Singapore’s Changi Airport sees record passengers in 2017

Since Changi Airport’s opening in 1981, it has seen growing passenger movements year on year. And 2017 has been no different with Changi celebrating the crossing of yet another milestone of a record 60 million passengers passing through the airport since January.

Over the last decade, visitors to Singapore and Asia itself have significantly risen. This has led to the aviation sector being a significant contributor to the Singapore’s economy, providing 6% of the country’s GDP. Growth is not showing any signs of slowing down: in fact, if you look at previous figures it is increasing at the fastest rate in recent years. November at Singapore Changi Airport saw 5.17 million passenger movements, a growth of 8.1%. December looks set for even better figures as a result of Asia being one of the most popular continents for tourists throughout the Christmas period.

Four terminals have opened since Changi Airport welcomed its first passengers, helping cater for the airport’s passenger growth. As of December 2017, more than 100 airlines operate at Changi Airport, connecting Singapore to some 380 cities in around 90 countries and territories worldwide. A range of new connections have brought about double-digit growth this year amongst the top 20 fastest growing markets include Phuket (+19%), Bangkok (+17%) and London (+14%).

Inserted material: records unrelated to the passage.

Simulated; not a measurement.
{"formula": "BaAgPuSe3", "space_group": "Cmcm", "property": "relaxed structure and formation energy", "method": {"name": "r²SCAN+rVV10", "program": "dft", "known_error": "On compounds of Pa to Cm in our tests, with or without rVV10, it missed over 50 measured formation enthalpies by 0.07 to 0.08 eV per atom and 147 volumes by 2.2% on average."}, "notes": ["A learned potential took the relaxation's first steps, and DFT finished it. No distortion of lower symmetry was looked for, except any that an order of spins or orbitals brings, so the crystal may be unstable against one.", "The values with spin–orbit coupling rest on a further run, with no atom moved and the spins started along c. All the others leave it out. With Pa to Cm we haven't tested the coupling's effect on the formation energy against measurement, and it can differ much between functionals and between programs.", "The hull is built from a list of measured and predicted phases of these elements, in the same method. Most of those were relaxed by a learned potential and then loosely by DFT, which in a few left the potential's cell as it was.", "In our tests the cohesive energies of 22 transition metals missed by 0.4 eV per atom on average, and a compound carries its elements' errors in proportion.", "In our tests the cohesive energies of Th to Cm missed by up to 1 eV per atom.", "The density takes Pu's mass number as 244.", "A label such as Se1 counts that element's sites, in the structure's order.", "Our list of phases has no other structure of this formula, so none was compared.", "A partly filled 5f shell has several states in r²SCAN, and a calculation can end in one that is up to 0.1 eV per atom above the lowest, with another gap and another ranking of the magnetic orders.", "The moments on plutonium are the spins alone, without the orbital moment, which opposes the spin and is usually as large or larger. The real moments on plutonium, and their order, may be quite different, or they may vanish. With five 5f electrons plutonium's real moment is about 1 μB at most, and with six it is zero, so a larger spin here doesn't mean a larger real moment.", "Plutonium has no stable isotope, so this crystal is radioactive.", "r²SCAN+rVV10 can choose the wrong magnetic order, or give one to a crystal that really has none."], "caution": "Some of these results are doubtful; see the notes after them.", "structure": {"cell": {"a": 4.307, "b": 14.157, "c": 10.794}, "sites": [["Ag", "4c", 0, 0.4698, 0.25], ["Ba", "4c", 0, 0.7502, 0.25], ["Pu", "4a", 0, 0, 0], ["Se", "4c", 0, 0.0805, 0.25], ["Se", "8f", 0, 0.3618, 0.053]], "relaxed_in": "r²SCAN+rVV10", "before_relaxation": {"source": "a calculated one from the Alexandria database", "space_group": "Cmcm", "cell": {"a": 4.351, "b": 14.278, "c": 10.849}, "sites": [["Ag", "4c", 0, 0.4702, 0.25], ["Ba", "4c", 0, 0.75, 0.25], ["Pu", "4a", 0, 0, 0], ["Se", "4c", 0, 0.0791, 0.25], ["Se", "8f", 0, 0.3642, 0.0515]]}}, "values": {"formation_energy_eV_per_atom": -1.695, "energy_above_hull_meV_per_atom": 0, "cohesive_energy_eV_per_atom": 4.56, "band_gap_eV": 0.42, "gap_is_direct": false, "least_direct_gap_eV": 0.71, "density_g_per_cm3": 7.33, "volume_Å3_per_atom": 27.42, "magnetic_order": "ferromagnetic", "kind_of_order_is_decided_in_this_method": false, "net_moment_μB_per_formula_unit": 5.0, "formation_energy_with_spin_orbit_eV_per_atom": -1.678, "band_gap_with_spin_orbit_eV": 0.46, "dimensions_of_bonding": 3, "is_polar": false, "nearest_neighbours_Å": {"Ag–Se": 2.62, "Pu–Se": 2.93, "Ba–Se": 3.23}, "neighbours": {"Ag": "4 Se (2 at 2.62 and 2 at 2.66 Å) and 4 Pu at 3.48 Å [AgSe₄ tetrahedron]", "Ba": "8 Se (2 at 3.23, 4 at 3.41 and 2 at 3.63 Å)", "Pu": "6 Se (2 at 2.93 and 4 at 2.96 Å) and 4 Ag at 3.48 Å [PuSe₆ octahedron, angles 85 to 95°]", "Se1": "2 Ag at 2.66 Å, 2 Pu at 2.93 Å and 2 Ba at 3.23 Å", "Se2": "1 Ag at 2.62 Å, 2 Pu at 2.96 Å and 3 Ba (2 at 3.41 and 1 at 3.63 Å)"}, "shortest_distances_of_other_pairs_Å": {"Ag–Ba": 3.78}, "lowest_mixture_of_other_formulas": [{"formula": "BaPu2Se4", "space_group": "Pnma", "share_of_atoms": 0.583, "formation_energy_eV_per_atom": -2.074, "structure_is_by_analogy": true}, {"formula": "BaAg2Se2", "space_group": "Pnma", "share_of_atoms": 0.417, "formation_energy_eV_per_atom": -1.047, "structure_is_by_analogy": true}], "energy_above_that_mixture_meV_per_atom": -49}, "notes_on_the_results": {"notes": ["Through its 4 Se, Ag shares edges with 3 Ba and 4 Pu, and corners with 2 Ag (Ag–Se–Ag 108°) and 4 Ba. Through its 8 Se, Ba shares faces with 2 Ba, edges with 3 Ag, 4 Ba and 6 Pu, and corners with 4 Ag and 4 Pu. Through its 6 Se, Pu shares edges with 4 Ag, 6 Ba and 2 Pu, and corners with 4 Ba and 2 Pu (Pu–Se–Pu 134°).", "The formation energy is relative to fcc Ag, bcc Ba, distorted δ-Pu (not its usual form, antiferromagnetic in r²SCAN+rVV10, unlike the real metal) and trigonal Se.", "The magnetic order is undecided, since the lowest states are too close to rank with confidence.", "The gap depends on the order: in r²SCAN+rVV10 and on the same k-points, another state, with opposed spins and no net moment, has a gap that is 0.08 eV wider.", "The band gap is indirect, from Γ to a point near k = (0.46, 0, 0). Both edges of the gap belong to the majority spin. The least direct gap within one spin lies at a point near k = (0, 0.49, 0). r²SCAN puts the filled 5f levels of plutonium too high and the empty ones too low, so the real gap may be much wider than r²SCAN's. Here k is in the reciprocal axes of the conventional cell.", "Spin–orbit coupling changes the gap by at most a third, and on average narrows the direct gaps by under a third of the least one, so the bands are taken not to be inverted by it."]}, "run_times": {"relaxation_and_ground_state": ["The learned potential PET-OMat, first guess at the structure, which DFT may not use (12 atoms): 8 s on 4 vCPUs (AMD EPYC).", "r²SCAN+rVV10 single point, 3 runs (12 atoms, 48 k-points, spin-polarised): from 2.2 min (light settings) to 3.0 min on 4 vCPUs (Intel Xeon), summing to 7.6 min.", "r²SCAN+rVV10 single point, 11 runs (spin-polarised): from 41 s to 6.3 min (both of those: 24 atoms, 24 k-points, light settings) on 16 vCPUs, summing to 20 min.", "r²SCAN+rVV10 relaxation (12 atoms, 81 k-points, spin-polarised, 5 steps): 2.0 min on 16 vCPUs (AMD EPYC).", "r²SCAN+rVV10 single point with band energies, 4 runs (12 atoms, spin-polarised): from 58 s (144 k-points, bands at 100 k-points) to 1.7 min (144 k-points, bands at 18 k-points) on 16 vCPUs, summing to 5.0 min.", "r²SCAN+rVV10+SOC single point with band energies, 2 runs (12 atoms, 48 k-points): 6.8 min (bands at 15 k-points) and 26 min (with a search for the band edges over many further k-points) on 16 vCPUs (Intel Xeon).", "Together these used 16 vCPU-hours."]}}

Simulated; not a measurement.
{"formula": "ZnGe0.75Si0.25P2", "space_group": "I-42d", "property": "random alloy", "of": {"alloy": "ZnGe1-xSixP2", "x": 0.25}, "method": {"name": "r²SCAN on a special quasirandom cell of 128 atoms, at 0 K and without the entropy of mixing; the gap is HSE06's without spin–orbit coupling, self-consistent on one k-point, plus what a dense mesh adds in the end members, and with degenerate band edges averaged", "program": "The DFT code, and icet 4.0 for the arrangement", "known_error": "In our tests on 14 alloys of tetrahedral semiconductors, the gap (with spin–orbit coupling, where that was calculated) was on average 0.2 eV narrower than the measured one (mostly at low temperature); outside the nitrides the bowing was on average 0.1 eV off, and usually too small; and six alloys' interaction parameters lay on average 0.03 eV from those fitted to phase diagrams, usually above."}, "notes": ["The distances are means over each shared site's 4 nearest atoms.", "The formation energy is relative to hcp Zn, diamond Ge, diamond Si and black P (measured enthalpies usually start from red P or else from white P, which lies higher).", "Coordinates of k are in the reciprocal axes of the conventional cell."], "values": {"band_gap_eV": 1.92, "band_gap_with_spin_orbit_eV": 1.91, "gap_type": "indirect", "valence_top_at": "Γ", "conduction_bottom_at": "near k = (0.14, 0, 1)", "least_direct_gap_eV": 2.02, "gaps_to_the_conduction_edge_at_other_points_eV": {"zone-boundary point k = (0.5, 0.5, 0)": 2.2}, "bowing_at_this_x_eV": 0.09, "end_members_gaps_in_this_structure_eV": {"ZnGeP2": 1.89, "ZnSiP2": 1.98}, "mixing_energy_meV_per_atom": 1.0, "interaction_parameter_eV_per_shared_site": 0.021, "formation_energy_eV_per_atom": -0.317, "density_g_per_cm3": 3.99, "volume_Å3_per_atom": 19.64, "volume_above_vegards_law_percent": 0.0, "mean_nearest_neighbour_distances_Å": {"Ge–P": 2.33, "Si–P": 2.27}}, "structure": {"cell": {"a": 5.429, "c": 10.663}, "sites": [["Zn", "4a", 0, 0, 0], [{"Ge": 0.75, "Si": 0.25}, "4b", 0, 0, 0.5], ["P", "8d", 0.2574, 0.25, 0.125]], "relaxed_in": "r²SCAN", "starting_structure": "one between the relaxed ZnGeP2 and ZnSiP2, both begun in the structure of ZnGeP2, which is a measured one from the Crystallography Open Database"}, "ground_state": {"method": "r²SCAN", "program": "dft", "energy_above_hull_meV_per_atom": 1}, "notes_on_the_results": {"notes": ["The bowing is of the gap from Γ to near k = (0.14, 0, 1), which is 1.89 eV in ZnGeP2 and 2.07 in ZnSiP2.", "The structure is the supercell's average, in ZnGeP2's symmetry, and the atoms lie up to 0.07 Å from its sites. A learned potential took the relaxation's first steps, and DFT finished it."]}, "run_times": {"this_property": ["r²SCAN single point, 2 runs (8 atoms): 4 s (75 k-points, spin-polarised) and 7 s (245 k-points) on 4 vCPUs.", "r²SCAN relaxation (8 atoms, 75 k-points, 4 steps): 6 s on 4 vCPUs (AMD EPYC 9R45).", "r²SCAN single point with band energies, 2 runs (8 atoms, 75 k-points): 4 s (bands at 16 k-points) and 11 s (bands at 62 k-points) on 4 vCPUs (AMD EPYC).", "The learned potential PET-MAD, first guess at the structure, which DFT may not use (8 atoms): 19 s on 4 vCPUs (AMD EPYC).", "r²SCAN single point, 4 runs (8 atoms): from 6 s (75 k-points, spin-polarised) to 12 s (128 k-points) on 4 vCPUs (AMD EPYC), summing to 33 s.", "r²SCAN relaxation (8 atoms, 75 k-points, 4 steps): 6 s on 4 vCPUs (AMD EPYC).", "r²SCAN relaxation (128 atoms, 2×2×2 k-mesh, 4 steps): 93 s on 16 vCPUs (AMD EPYC).", "r²SCAN single point with band energies, 4 runs (8 atoms): from 6 s (75 k-points, bands at 11 k-points) to 9 s (75 k-points, bands at 61 k-points) on 4 vCPUs (AMD EPYC), summing to 28 s.", "r²SCAN single point with band energies (128 atoms, 1 k-point, bands at 10 k-points): 1.9 min on 16 vCPUs (AMD EPYC).", "The learned potential PET-MAD, relaxations of the shaken end members, with the choice of their supercell (128 atoms): 86 s on 4 vCPUs (AMD EPYC).", "HSE06 single point with band energies, 4 runs (8 atoms, bands at 4 k-points): from 10 s (75 k-points) to 29 s (16 k-points) on 16 vCPUs, summing to 74 s.", "icet and the learned potential PET-MAD, search for a special quasirandom structure, and its relaxation to start DFT from (128 atoms): 52 s on 4 vCPUs (AMD EPYC).", "r²SCAN+SOC single point with band energies, 2 runs (8 atoms, 16 k-points, bands at 4 k-points): 9 to 12 s each on 4 vCPUs (AMD EPYC).", "HSE06 single point with unfolded bands (128 atoms, 1 k-point, bands at 4 k-points): 29 min on 32 vCPUs (AMD EPYC).", "Together these used 17 vCPU-hours.", "Its runs, timed or not, include those on its pure end members."]}}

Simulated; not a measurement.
{"formula": "La6Mg2CoIr", "space_group": "I4/m", "property": "relaxed structure and formation energy", "method": {"name": "r²SCAN", "program": "dft", "known_error": "On alloys and other crystals with few anions or none in our tests, it missed measured formation enthalpies by 0.05 eV per atom and volumes by 1.5% on average. Its competing phases and elements may have used any of our builds. Put on one zero, their energies agreed within 0.13 meV per atom in nine of ten, but about one magnetic run in fifty ended in another state."}, "notes": ["A learned potential took the relaxation's first steps, and DFT finished it. No distortion of lower symmetry was looked for, except any that an order of spins or orbitals brings, so the crystal may be unstable against one.", "The values with spin–orbit coupling rest on a further run, with no atom moved. All the others leave it out.", "The hull is built from a list of measured and predicted phases of these elements, in the same method. Most of those were relaxed by a learned potential and then loosely by DFT, which in a few left the potential's cell as it was.", "In our tests the cohesive energies of 22 transition metals missed by 0.4 eV per atom on average, and a compound carries its elements' errors in proportion.", "The states at the Fermi level are averaged over about 0.1 eV.", "A label such as La1 counts that element's sites, in the structure's order.", "Our list of phases has no other structure of this formula, so none was compared.", "r²SCAN puts the magnetic metals Cr, Fe and Co too low in energy beside many of their compounds, so one that has been made can seem unstable, most of all where that element is among its competing phases. In our tests, the formation energies of CoSb, Co₂P, Zr₂Co, HfCo₂, FeGe, FeSi and Cr₃Si lay about 0.1 to 0.2 eV per atom above measured ones, but those of Pt's alloys with Cr or Fe (CrPt₃, FePt, FePt₃ and Fe₃Pt) lay about as far below."], "structure": {"cell": {"a": 7.607, "c": 11.556}, "sites": [["La", "4e", 0, 0, 0.2554], ["La", "8h", 0.1996, 0.2787, 0], ["Mg", "4d", 0, 0.5, 0.25], ["Co", "2a", 0, 0, 0], ["Ir", "2b", 0, 0, 0.5]], "relaxed_in": "r²SCAN", "before_relaxation": {"source": "a calculated one from the Alexandria database", "space_group": "I4/m", "cell": {"a": 7.643, "c": 11.462}, "sites": [["La", "4e", 0, 0, 0.2513], ["La", "8h", 0.1935, 0.2907, 0], ["Mg", "4d", 0, 0.5, 0.25], ["Co", "2a", 0, 0, 0], ["Ir", "2b", 0, 0, 0.5]]}}, "values": {"formation_energy_eV_per_atom": -0.199, "energy_above_hull_meV_per_atom": 96, "cohesive_energy_eV_per_atom": 4.08, "band_gap_eV": 0.0, "states_at_fermi_level_per_eV_per_atom": 1.04, "unenhanced_sommerfeld_coefficient_mJ_per_K2_per_mol_of_atoms": 2.44, "density_g_per_cm3": 5.63, "volume_Å3_per_atom": 33.44, "magnetic_order": "none", "formation_energy_with_spin_orbit_eV_per_atom": -0.192, "band_gap_with_spin_orbit_eV": 0.0, "states_at_fermi_level_with_spin_orbit_per_eV_per_atom": 1.04, "dimensions_of_bonding": 3, "is_polar": false, "nearest_neighbours_Å": {"La–Co": 2.61, "La–Ir": 2.83, "La–Mg": 3.67}, "neighbours": {"La1": "1 Ir at 2.83 Å, 1 Co at 2.95 Å (Ir–La–Co 180°), 4 Mg at 3.80 Å and 8 La (4 at 3.94 and 4 at 4.01 Å)", "La2": "1 Co at 2.61 Å, 1 Ir at 2.84 Å (Co–La–Ir 162°), 4 Mg (2 at 3.67 and 2 at 4.25 Å) and 8 La (2 at 3.69, 2 at 3.94 and 4 at 4.01 Å)", "Mg": "12 La (4 at 3.67, 4 at 3.80 and 4 at 4.25 Å)", "Co": "6 La (4 at 2.61 and 2 at 2.95 Å) [octahedron, uneven bonds]", "Ir": "6 La (2 at 2.83 and 4 at 2.84 Å) [octahedron]"}, "lowest_mixture_of_other_formulas": [{"formula": "La4MgIr", "space_group": "F-43m", "share_of_atoms": 0.6, "formation_energy_eV_per_atom": -0.428, "structure_is_from": "the Materials Project"}, {"formula": "LaCo", "space_group": "P6_3/mmc", "share_of_atoms": 0.2, "formation_energy_eV_per_atom": -0.07, "structure_is_from": "our own calculations"}, {"formula": "LaMg", "space_group": "Pm-3m", "share_of_atoms": 0.2, "formation_energy_eV_per_atom": -0.125, "structure_is_from": "the Materials Project"}], "energy_above_that_mixture_meV_per_atom": 96}, "notes_on_the_results": {"notes": ["The formation energy is relative to double hcp La, hcp Mg, ferromagnetic fcc Co (lower in r²SCAN than its usual form) and fcc Ir.", "No lower state came from starting with parallel or opposed spins."]}, "run_times": {"relaxation_and_ground_state": ["The learned potential PET-OMat, first guess at the structure, which DFT may not use (10 atoms): 11 s on 4 vCPUs (AMD EPYC).", "r²SCAN single point, 10 runs (10 atoms): from 17 s (5×5×5 k-mesh, light settings) to 53 s (5×5×5 k-mesh, spin-polarised, light settings) on 4 vCPUs (Intel Xeon), summing to 6.0 min.", "r²SCAN single point (10 atoms, 5×5×5 k-mesh, spin-polarised, light settings): 41 s on 16 vCPUs (Intel Xeon).", "r²SCAN relaxation (10 atoms, 5×5×5 k-mesh, 6 steps): 12 s on 16 vCPUs (Intel Xeon).", "r²SCAN single point with band energies (10 atoms, 5×5×5 k-mesh, bands at 87 k-points): 15 s on 16 vCPUs (Intel Xeon).", "r²SCAN single point with density of states (10 atoms, 4×4×4 k-mesh, 8×8×8 k-mesh for the density of states): 17 s on 16 vCPUs (Intel Xeon).", "r²SCAN+SOC single point with density of states (10 atoms, 4×4×4 k-mesh, 8×8×8 k-mesh for the density of states): 57 s on 16 vCPUs (Intel Xeon).", "Together these used 62 vCPU-minutes."]}}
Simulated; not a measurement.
{"formula": "V6O11", "space_group": "P-1", "property": "magnetic ground state among collinear orders", "method": {"name": "r²SCAN", "program": "dft", "known_error": "On oxides and halides that come out as metals without a U in our tests, it told rightly whether a magnet has a net moment or is an antiferromagnet in 25 of 44, and gave moments to 32 of 38 that have no magnetic order. Its competing phases and elements may have used one too. Put on one zero, their energies agreed within 0.13 meV per atom in nine of ten, but about one magnetic run in fifty ended in another state."}, "notes": ["The moments are spins alone, and a site's is that within a sphere whose radius is about 0.4 of its atom's shortest bond.", "A label such as V1 counts that element's sites, in the structure's order.", "The polarisation is averaged over about 0.1 eV.", "Without a U, r²SCAN can turn an insulating oxide or halide with moments into a metal.", "r²SCAN can give a metal moments that are too large, or that the real one lacks, and can choose the wrong order."], "caution": "Some of these results are doubtful; see the notes after them.", "structure": {"cell": {"a": 5.475, "b": 6.964, "c": 9.569, "alpha": 89.76, "beta": 79.42, "gamma": 71.17}, "sites": [["V", "2i", 0.1789, 0.2991, 0.0638], ["V", "2i", 0.1902, 0.7977, 0.061], ["V", "2i", 0.2484, 0.3557, 0.4106], ["V", "2i", 0.2137, 0.865, 0.4149], ["V", "2i", 0.312, 0.9315, 0.7553], ["V", "2i", 0.2987, 0.4249, 0.7487], ["O", "2i", 0.0092, 0.5965, 0.1086], ["O", "2i", 0.0458, 0.9228, 0.2444], ["O", "2i", 0.1044, 0.1461, 0.4701], ["O", "2i", 0.1223, 0.4814, 0.6091], ["O", "2i", 0.1887, 0.7013, 0.8551], ["O", "2i", 0.2134, 0.0405, 0.9672], ["O", "2i", 0.3341, 0.2428, 0.2135], ["O", "2i", 0.3658, 0.5802, 0.3473], ["O", "2i", 0.3989, 0.8029, 0.5742], ["O", "2i", 0.4453, 0.1371, 0.7032], ["O", "2i", 0.4837, 0.321, 0.9319]], "relaxed_in": "r²SCAN", "starting_structure": "a calculated one from the Materials Project"}, "values": {"magnetic_order": "ferromagnetic", "kind_of_order_is_decided_in_this_method": true, "net_moment_μB_per_formula_unit": 8.0, "magnetisation_T": 0.55, "site_moments_μB": {"V1": 1.11, "V2": 0.84, "V3": 1.26, "V4": 1.16, "V5": 1.06, "V6": 0.97, "O2": -0.07, "O3": -0.1, "O4": -0.1, "O7": -0.11, "O8": -0.05, "O9": -0.08, "O10": -0.07, "O11": -0.09}, "spin_polarisation_at_fermi_level_percent": 100, "whole_band_gap_of_the_insulating_spin_eV": 3.24, "list_of_orders": [{"order": "parallel spins", "energy_meV_per_magnetic_atom": 0}, {"order": "spins opposed in none of the V4–V4 pairs at 2.73 Å, all of the V1–V2 pairs at 2.78 Å, none of the V1–V6 pairs at 2.97 Å, none of the V2–V5 pairs at 3.02 Å, none of the V3–V4 pairs at 3.49 Å, none of the V3–V6 pairs at 3.51 Å and none of the V3–V4 pairs at 3.53 Å", "energy_meV_per_magnetic_atom": 15.1}, {"order": "spins opposed in none of the V4–V4 pairs at 2.73 Å, none of the V1–V2 pairs at 2.78 Å, all of the V1–V6 pairs at 2.97 Å, none of the V2–V5 pairs at 3.02 Å, half of the V3–V4 pairs at 3.49 Å, all of the V3–V6 pairs at 3.51 Å and none of the V3–V4 pairs at 3.53 Å", "energy_meV_per_magnetic_atom": 17.4}, {"order": "spins opposed in all of the V4–V4 pairs at 2.73 Å, none of the V1–V2 pairs at 2.78 Å, none of the V1–V6 pairs at 2.97 Å, none of the V2–V5 pairs at 3.02 Å, none of the V3–V4 pairs at 3.49 Å, none of the V3–V6 pairs at 3.51 Å and all of the V3–V4 pairs at 3.53 Å", "energy_meV_per_magnetic_atom": 56}]}, "ground_state": {"method": "r²SCAN", "program": "dft", "energy_above_hull_meV_per_atom": 0}, "notes_on_the_results": {"notes": ["By their coarse meshes of k-points, the list's energies can be several meV off.", "Learned potentials relaxed some other structures of this formula and put them higher, and DFT didn't calculate them, so one may still be lower.", "This is the lowest state found from 48 collinear starts. The list's distances and energies, per V, are from rougher runs with fewer k-points, on the structure relaxed from parallel spins. With the two compared states relaxed and with the full k-points, the best other state lies 12.8 meV per V higher. The list leaves out further states, from +25 up.", "It is a half-metal, with its gap in the minority spin."]}}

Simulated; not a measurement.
{"formula": "Rb2SrP2O6", "space_group": "C2/m", "property": "orbital make-up of the electronic states", "method": {"name": "r²SCAN, with Löwdin's projections of the states", "program": "our DFT code", "known_error": "In our tests on 61 crystals, our DFT code and VASP agreed within 0.05 eV on a centre and 1 point on a share nine times in ten, but another choice of orbitals often changes a share by 10 to 60% of itself, and typically moves a centre by 0.1 eV, or by 0.3 for an early metal's d and 0.7 for a metal's p."}, "notes": ["Our DFT code projects the states on free atoms' orbitals, made orthogonal by Löwdin's method, and our own script averages over energy, so counts and shares are approximate.", "A shell's centre is the mean energy of the middle 80% of its filled states, over all its element's atoms, and its marks are the means around their 10% and 90% points. Its count includes its share of the bonds, so a formally empty shell has one too.", "What a shell has below the lowest energy that is counted, as in the 2s bands of N, O and F, is left out, so its count can be short.", "Energies are from the valence-band top, and states are counted down to −12 eV, or −17 for Rb 4p. A shell may have gaps between its marks, so its centre is a mean and needn't be a level. Weight in a distant band can pull a mark far out, and the centre too.", "The shares of the highest filled and the lowest empty state are means over any states that are degenerate with them. Those within 0.3 eV can differ, since a flatter band nearby can outweigh that state.", "The empty d shell of Sr is projected on for the shares, and not for the counts.", "The d shell of Sr is wide enough to take in part of the neighbours' states, so its weight in the filled states can be too high.", "These states are calculated without spin–orbit coupling, which would split Rb 4p.", "The remaining notes are on the crystal's structure and ground state.", "The gap in r²SCAN is typically 20 to 30% too narrow, by our tests."], "caution": "Some of these results are doubtful; see the notes after them.", "values": {"filled_shells": {"Rb 4p": {"electrons_per_atom": 6.0, "centre_eV": -9.38, "lower_mark_eV": -9.5, "upper_mark_eV": -9.2}, "P 3p": {"electrons_per_atom": 1.5, "centre_eV": -5.09, "lower_mark_eV": -8.9, "upper_mark_eV": -1.9}, "O 2p": {"electrons_per_atom": 5.1, "centre_eV": -2.72, "lower_mark_eV": -5.6, "upper_mark_eV": -0.8}}, "shares_within_0.3_eV_of_the_valence_band_top_percent": {"O 2p": 68, "P 3p": 11, "Sr 4d": 3, "the rest": 18}, "shares_within_0.3_eV_of_the_conduction_band_bottom_percent": {"P 3p": 8, "O 2p": 4, "Sr 4d": 4, "the rest": 83}, "shares_of_the_highest_filled_state_percent": {"O 2p": 71, "P 3p": 11, "the rest": 17}, "shares_of_the_lowest_empty_state_percent": {"P 3p": 9, "Sr 4d": 5, "O 2p": 3, "the rest": 83}}, "structure": {"cell": {"a": 10.479, "b": 5.996, "c": 6.954, "beta": 122.39}, "sites": [["Rb", "4i", 0.2191, 0, 0.6938], ["Sr", "2a", 0, 0, 0], ["P", "4i", 0.4517, 0, 0.3162], ["O", "4i", 0.2795, 0, 0.1999], ["O", "8j", 0.0097, 0.2875, 0.2643]], "relaxed_in": "r²SCAN", "starting_structure": "a calculated one from the Alexandria database"}, "ground_state": {"method": "r²SCAN", "program": "our DFT code", "energy_above_hull_meV_per_atom": 3, "magnetic_order": "none"}, "notes_on_the_results": {"notes": ["The highest energy at which Rb 4p holds most of the states is −9.20 eV, and the next band begins 0.15 eV above that.", "The rest of the states lies in shells that aren't named, such as most elements' outer s, or in no orbital, as between the atoms. At the conduction-band bottom it is so large that the named shells are a poor description. Most metals' empty p shells aren't projected on, so their neighbours' counts and shares take in part of that weight."]}, "run_times": {"this_property": ["Our DFT code, r²SCAN single point with density of states, 2 runs (11 atoms, 5×5×5 k-mesh, 11×11×11 k-mesh for the density of states): 26 to 36 s each on 16 vCPUs (Intel Xeon).", "Of these, the runs added for the analysis of the shells (methods run: r²SCAN) used 9.6 vCPU-minutes.", "Of these, the runs added for the analysis of the band edges (methods run: r²SCAN) used 6.9 vCPU-minutes.", "A calculation may also rest on runs that weren't added for it."]}}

Changi Airport Group’s Chief Executive Officer, Mr Lee Seow Hiang, expressed his delight that the hard work they have put in to create a thriving airport is coming to fruition.

“It is a proud moment for all of us in the airport community and is the result of years of hard work and dedication to growing the Changi air hub to what it is today. With the new Terminal 4, and our upcoming development projects such as the expansion of Terminal 1, the Changi East project as well as a new passenger terminal at Seletar Airport, we are ensuring that our country’s airports continue to have sufficient capacity to meet the region’s demand for air travel in the decades ahead,” he said.